We are at anchor in a marsa! Or, to be precise, in a khor, which is a marsa at the estuary of a wadi (complicated people, hereabout!).

We are in Khor Shin'ab, a huge twisting cove extending for a couple of miles inland, along the northern shores of Sudan. All around the desert and low, rocky hillocks. In the distance we can see a trail where the occasional military truck is passing by, and from time to time we spot a lonesome dromedary.









(left) Shaula, taking advantage of its limited draft, leads the yachts in the treacherous entrance to Khor Shin'ab, where we will spend 3 days (right)

The place is spectacular, although our motives to stop here were the weather conditions, which were forecasted to become nasty as they became just after having anchored (what a timing!!...).

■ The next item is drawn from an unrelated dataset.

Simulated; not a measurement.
{"formula": "RbZr2(AsO4)3", "space_group": "R-3c", "property": "elastic stiffness", "method": {"name": "r²SCAN, from the stresses under strains of about 1% with the atoms relaxed, at 0 K", "program": "dft", "known_error": "In our tests of r²SCAN on semiconductors and insulators without moments, the bulk modulus was typically 6% from the measured one (167 crystals), and the shear modulus 4%, mostly too high (57)."}, "notes": ["The constants are the independent ones, in Voigt's notation, with x along a and y in the plane of a and b.", "The first three moduli are a polycrystal's, as Hill's means of Reuss's and Voigt's bounds, and they give the sound speeds and the Debye temperature. The hydrostatic bulk modulus is a single crystal's, in the limit of zero pressure. The minimum conductivity is Cahill's estimate of what vibrations alone would carry in the same solid fully disordered, at high temperature, and isn't the crystal's.", "An elastically stable crystal can still have unstable vibrations.", "The remaining notes are on the crystal's structure and ground state.", "The gap in r²SCAN is typically 20 to 30% too narrow, by our tests."], "structure": {"cell": {"a": 9.046, "c": 25.158}, "sites": [["Rb", "6b", 0, 0, 0], ["Zr", "12c", 0, 0, 0.1491], ["As", "18e", 0.281, 0, 0.25], ["O", "36f", 0.03, 0.195, 0.9014], ["O", "36f", 0.0576, 0.2091, 0.197]], "relaxed_in": "r²SCAN", "starting_structure": "a calculated one from the Materials Project"}, "values": {"bulk_modulus_GPa": 101, "shear_modulus_GPa": 38.7, "young_modulus_GPa": 103, "poisson_ratio": 0.33, "elastically_stable": true, "elastic_constants_GPa": {"C11": 134, "C12": 70.2, "C13": 88.2, "C33": 157, "C44": 60.6, "C14": -13.4}, "density_g_per_cm3": 3.83, "hydrostatic_bulk_modulus_GPa": 99.7, "bulk_modulus_bounds_GPa": [99.7, 102], "shear_modulus_bounds_GPa": [35.0, 42.4], "universal_anisotropy_index": 1.1, "bulk_over_shear_modulus": 2.6, "young_moduli_along_x_y_z_GPa": [74.4, 74.4, 80.4], "linear_compressibilities_along_x_y_z_per_TPa": [4.17, 4.17, 1.68], "longitudinal_sound_speed_km_per_s": 6.31, "transverse_sound_speed_km_per_s": 3.18, "mean_sound_speed_km_per_s": 3.57, "debye_temperature_K": 417, "minimum_lattice_thermal_conductivity_W_per_m_K": 1.1}, "ground_state": {"method": "r²SCAN", "program": "dft", "energy_above_hull_meV_per_atom": 0, "magnetic_order": "none"}, "run_times": {"this_property": ["r²SCAN relaxation in a fixed cell for the elastic constants, 5 runs (36 atoms, 50 k-points): from 19 s (3 steps) to 51 s (6 steps) on 16 vCPUs (AMD EPYC), summing to 3.2 min."]}}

There are 9 yachts anchored here, and 3 more are in another marsa just north of us, while 4 or 5 are sheltered in Egypt, just north of the border. Typical Red-Sea situation this time of the year, when the wind blows from the northwest anywhere between 20 and 50 knots (!!!...) with short periods of 2-3 days when it slackens and one can take advantage of it for a quick stint north.

So far we had been very lucky to have the wind constantly from the south nearly up to Egypt, it could not last!!

Yesterday, we reached the marsa pushed by a strong south-easterly, and while we were settling-in the wind turned to the north; spectacular scenery, but no shelter: the low hills do nothing to stop the sand-filled wind and when it went up to 40 knots for about one hour our trusty anchor started to drag!!
Pulling the anchor up, with the engine at full throttle to keep the bow in the wind and then drop anchor again while avoiding the surrounding reefs has been a tough job!!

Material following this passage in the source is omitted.